COLUMBIANA CO. Transit system looks at fares
An official said the agency is facing a $75,000 to $100,000 shortfall next year.
By NORMAN LEIGH
VINDICATOR SALEM BUREAU
LISBON -- Patrons of a nonprofit rural transit system operating in Columbiana County face possible fare increases and service reductions.
County commissioners learned of the potential changes Wednesday from Carol Bretz, director of the Community Action Agency of Columbiana County Inc.
Bretz said she is proposing the changes to help the agency cope with an anticipated $75,000 to $100,000 shortfall in 2002. The shortage is caused largely by a nearly $23,000 state funding cut and anticipated increases in insurance costs.
Final approval for the fare increase and service reductions must come from the agency's board of trustees, which will consider the matter at its Dec. 20 meeting.
If the board approves the changes, they would take effect Jan. 1.
Current fare for a ride between Columbiana County communities is $1.50. That amount could be raised to $2, Bretz told commissioners. Elderly and disabled riders now pay 75 cents for a ride.
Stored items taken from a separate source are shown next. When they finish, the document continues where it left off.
Task: give the experimental result for K (for K-K).
Answer: bond length 4.616 Å

Task: give the experimental result for O3 (solid, intramolecular distance in solid ozone, for O-O).
Answer: bond length 1.272 Å

Task: give the experimental result for Ga4GeO8 (C2/m, α, shortest in GaO4 tetrahedron, for Ga-O).
Answer: bond length 1.81 Å

Task: give the experimental result for Sr(NH2BH3)2 (C2, monoclinic, for Sr-N).
Answer: bond length 2.68 Å

Q: What bond length has been measured for MnTiO3 (R3c, LiNbO3 type (MnTiO3 II), shorter of two sets of three, for Ti-O)?
A: 1.865 Å.

Q: What bond length has been measured for YBa2Cu3O6.91 (Pmmm, orthorhombic, Ba-O(5), O site mostly vacant, for Ba-O)?
A: 2.899 Å.

Task: give the experimental result for TbO2 (Fm-3m, fluorite, for Tb-O).
Answer: bond length 2.26 Å

Task: give the experimental result for N2H5ClO4 (C2/c, for N-N).
Answer: bond length 1.461 Å

Task: give the experimental result for NdAl3(BO3)4 (R32, Al-O(1), for Al-O).
Answer: bond length 1.932 Å

Task: give the experimental result for Re (hexagonal, to closest atom out of basal plane, for Re-Re).
Answer: bond length 2.74 Å

Q: What bond length has been measured for RuB2 (for B-B)?
A: 1.864 Å.

Q: What bond length has been measured for KH (for K-H)?
A: 2.856 Å.

Task: give the experimental result for NbSe3 (P21/m, monoclinic, normal form, shortest intrachain anion pair, for Se-Se).
Answer: bond length 2.374 Å

Task: give the experimental result for NiBr2(H2O)6 (for Ni-Br).
Answer: bond length 2.6 Å

Q: What bond length has been measured for (NH3)2BH2Cl (orthorhombic, shorter of two B-N distances, for B-N)?
A: 1.57 Å.

Task: give the experimental result for Nb3SI7 (Pnma, within Nb3 cluster, longer edge, for Nb-Nb).
Answer: bond length 3.05 Å

Q: What bond length has been measured for K2(Pt(CN)4)Br0.30(H2O)3 (P4mm, intrachain, for Pt-Pt)?
A: 2.89 Å.

Task: give the experimental result for Cl2 (solid, intramolecular, for Cl-Cl).
Answer: bond length 1.98 Å

Q: What bond length has been measured for Rb2Cu(SO4)2(H2O)6 (Tutton salt, Cu-O(7), intermediate bond, for Cu-O, 77 K)?
A: 2 Å.

Task: give the experimental result for RuO2 (P42/mnm, rutile, longer of two Ru-O distances, for Ru-O).
Answer: bond length 1.999 Å

Task: give the experimental result for Mg2Ge (Fm-3m, fluorite type, for Mg-Ge).
Answer: bond length 2.76 Å

Q: What bond length has been measured for PtSb (P63/mmc, NiAs type, for Pt-Sb)?
A: 2.75 Å.

Q: What bond length has been measured for Al2SiO5 (kyanite, mean of six, octahedral Al(1) site, for Al-O)?
A: 1.907 Å.

Task: give the experimental result for MnCl2(H2O)4 (shortest Mn-O(water) distance, for Mn-O).
Answer: bond length 2.185 Å

Task: give the experimental result for Mg2SiO4 (Pnma, forsterite, Mg(2)-O(3) bond, longer pair, for Mg-O, 298 K).
Answer: bond length 2.21 Å

Q: What bond length has been measured for Mg2SiO4 (Pnma, forsterite, mean over SiO4 tetrahedron, for Si-O, 1323 K)?
A: 1.635 Å.

Task: give the experimental result for MgSe (for Mg-Se).
Answer: bond length 2.732 Å

Task: give the experimental result for YbF2 (CaF2 type, for Yb-F).
Answer: bond length 2.424 Å

Q: What bond length has been measured for MnF2 (for Mn-F)?
A: 2.11 Å.

Task: give the experimental result for SNSb2F11 (P21/c, not corrected for libration, for S-N, 121.5 K).
Answer: bond length 1.404 Å

Q: What bond length has been measured for Cs11O3 (P21/c, mean, Cs coordinated by one O, for Cs-O)?
A: 2.75 Å.

Q: What bond length has been measured for Si (amorphous, first peak of radial distribution function, for Si-Si)?
A: 2.35 Å.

Laboratory data

LaNi3.55Mn0.4Al0.3Fe0.75 (P6/mmm, CaCu5 type, annealed at 1000 °C for 12 days) was studied experimentally, and its unit cell equals a = 5.092 Å, c = 4.066 Å.
As measured, GeSe (orthorhombic, GeS type) is found to have a unit cell of a = 4.383 Å, b = 3.832 Å, c = 10.821 Å.
Ni50Mn25Ga20Fe5 (7M martensite, as-prepared microwire, coexisting with austenite, 298 K) was studied experimentally, and its unit cell equals a = 6.123 Å, b = 5.804 Å, c = 5.546 Å.
As measured, Pd3P0.80 (cementite type (D0_11), random phosphorus vacancies) is found to have a unit cell of a = 5.702 Å, b = 7.537 Å, c = 5.119 Å.
As measured, HAl11O17 (P63/mmc, β-alumina, ion-exchanged from Na β-alumina with about 25% excess soda) is found to have a unit cell of a = 5.602 Å, c = 22.677 Å.
Dy6Mn23H23 was studied experimentally, and its unit cell equals a = 12.898 Å.
As measured, GdSI (hexagonal) is found to have a unit cell of a = 10.73 Å.
As measured, MgSO4(H2O) (kieserite) is found to have a unit cell of a = 6.9 Å, c = 7.54 Å.
MnS (face-centred cubic) was studied experimentally, and its unit cell equals a = 5.2 Å.
As measured, SmS (film, semiconducting, polycrystalline film) is found to have a unit cell of a = 5.96 Å.
Al was studied experimentally, and its unit cell equals a = 4.032 Å.
TiCo2 (Fd-3m, C15 Laves) was studied experimentally, and its unit cell equals a = 6.706 Å.
CuCr2Se4 (Fd-3m, spinel, normal spinel) was studied experimentally, and its unit cell equals a = 10.357 Å.
As measured, Mn2NiGa (F-43m, cubic parent phase, Hg2CuTi type) is found to have a unit cell of a = 5.907 Å.
As measured, KFeBP2O8(H2O)3 (hexagonal) is found to have a unit cell of a = 9.51 Å, c = 15.952 Å.
Pb3Sc(PO4)3 (I-43d, powder, eulytite) was studied experimentally, and its unit cell equals a = 10.22 Å.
As measured, Al (along [111]) is found to have a Young's modulus of 75.511 GPa.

Band gap
- CeFe2Al10: 0.06 eV
- Ce2Sn5: 0 eV
- CePt4Ge12: 0 eV
- CeRh3B2: 0 eV
- CePt5: 0 eV
- CeAl2: 0 eV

Laboratory data

Task: give the experimental result for CdGeAs2 (I-42d, at 2300 nm, chalcopyrite, in the basal plane).
Answer: refractive index 3.6076

Q: What refractive index has been measured for Al2SiO5 (P-1, at 589 nm, kyanite, average over directions)?
A: 1.72.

compound	ferroelectric Curie temperature (measured) [°C]
Bi0.43Pb0.57Sc0.43Ti0.57O3 (rhombohedral perovskite)	402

Experimental results

KH2PO4 (mean from transition temperature to 25 C, along a, 123 to 298 K) | experimental | linear thermal expansion coefficient 22 10⁻⁶/K
U0.8Pu0.2O2 (297 to 3053 K) | experimental | linear thermal expansion coefficient 11 10⁻⁶/K
Pd3Sn (293 K) | experimental | linear thermal expansion coefficient 12.8 10⁻⁶/K
LuAlO3 (perovskite, approximate literature average, along c) | experimental | linear thermal expansion coefficient 5 10⁻⁶/K
SiO2 (amorphous, nominal average) | experimental | linear thermal expansion coefficient 0.5 10⁻⁶/K
TiO2 (in the basal plane, 313 K) | experimental | linear thermal expansion coefficient 7.14 10⁻⁶/K
SiO2 (amorphous) | experimental | linear thermal expansion coefficient 0.562 10⁻⁶/K
MgB2 (P6/mmm, AlB2 type, along a, 298 K) | experimental | linear thermal expansion coefficient 5.4 10⁻⁶/K
Lu (in the basal plane, 300 K) | experimental | linear thermal expansion coefficient 5.8 10⁻⁶/K
MgO (ceramic, typical value, 293 to 1273 K) | experimental | linear thermal expansion coefficient 13.8 10⁻⁶/K
Zn (along c, 298 K) | experimental | linear thermal expansion coefficient 61 10⁻⁶/K
SrF2 (Fm-3m, powder, fluorite, 678 K) | experimental | linear thermal expansion coefficient 21.33 10⁻⁶/K
CsCl | experimental | linear thermal expansion coefficient 46 10⁻⁶/K
Zn (P63/mmc, hcp, maximum over crystal directions) | experimental | linear thermal expansion coefficient 61.8 10⁻⁶/K
Sn (I41/amd, white, in the basal plane, 293 K) | experimental | linear thermal expansion coefficient 16.5 10⁻⁶/K
Li2Al2Si3O10 (polycrystal, 293 to 1073 K) | experimental | linear thermal expansion coefficient -1.1 10⁻⁶/K
Tl (500 K) | experimental | linear thermal expansion coefficient 32 10⁻⁶/K
Zn (mean over directions, 273 to 573 K) | experimental | linear thermal expansion coefficient 34.4 10⁻⁶/K
Al2TiO5 (ceramic) | experimental | linear thermal expansion coefficient 1.3 10⁻⁶/K
In0.76Ga0.24As0.55P0.45 (300 K) | experimental | linear thermal expansion coefficient 5.3 10⁻⁶/K
MgO (cubic) | experimental | linear thermal expansion coefficient 10.4 10⁻⁶/K
ZrSiO4 (ceramic, zircon, mean up to the upper temperature) | experimental | linear thermal expansion coefficient 5.3 10⁻⁶/K
Al2O3 (sapphire, substrate) | experimental | linear thermal expansion coefficient 7.5 10⁻⁶/K
Al2TiO5 (ceramic, grains below 3-4 um, no microcracking) | experimental | linear thermal expansion coefficient 9 10⁻⁶/K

Si0.046Ge0.945Sn0.009 has a 0.7 eV band gap. Tl2GeSe3 has a 1.7 eV band gap. GeS's band gap is 1.65 eV. YGeAu has a band gap of 0 eV. It is a metal. What is the band gap of RuSi0.5Ge0.5? It is around 0.2 eV. The band gap of Li2Ga2GeS6 is about 3.51 eV.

Their cost would go to $1. Fares were last increased by the agency in 1994.
Also proposed is elimination of the transit system's weekend service.
Patrons: The Community Action Rural Transit System serves nearly 5,000 people annually, many of whom are elderly or disabled.
Bretz said she is concerned about the impact on the agency's patrons, especially those who depend on the transport to get to doctor appointments and stores.
"It's very frustrating," Commissioner Sean Logan said of the proposed changes. They are likely to negatively affect "those who can least afford it," he said.
Voice concerns: Anyone wishing to voice an opinion on the proposed changes may attend a public hearing set for 9 a.m. Dec. 6 at the Community Action office, 7880 Lincole Place, Lisbon.
Besides fare increases and service reductions, the agency also is considering layoffs among its 33-person staff, Bretz said.
The agency's 2001 operating budget is $606,192, much of which comes from federal and state grants.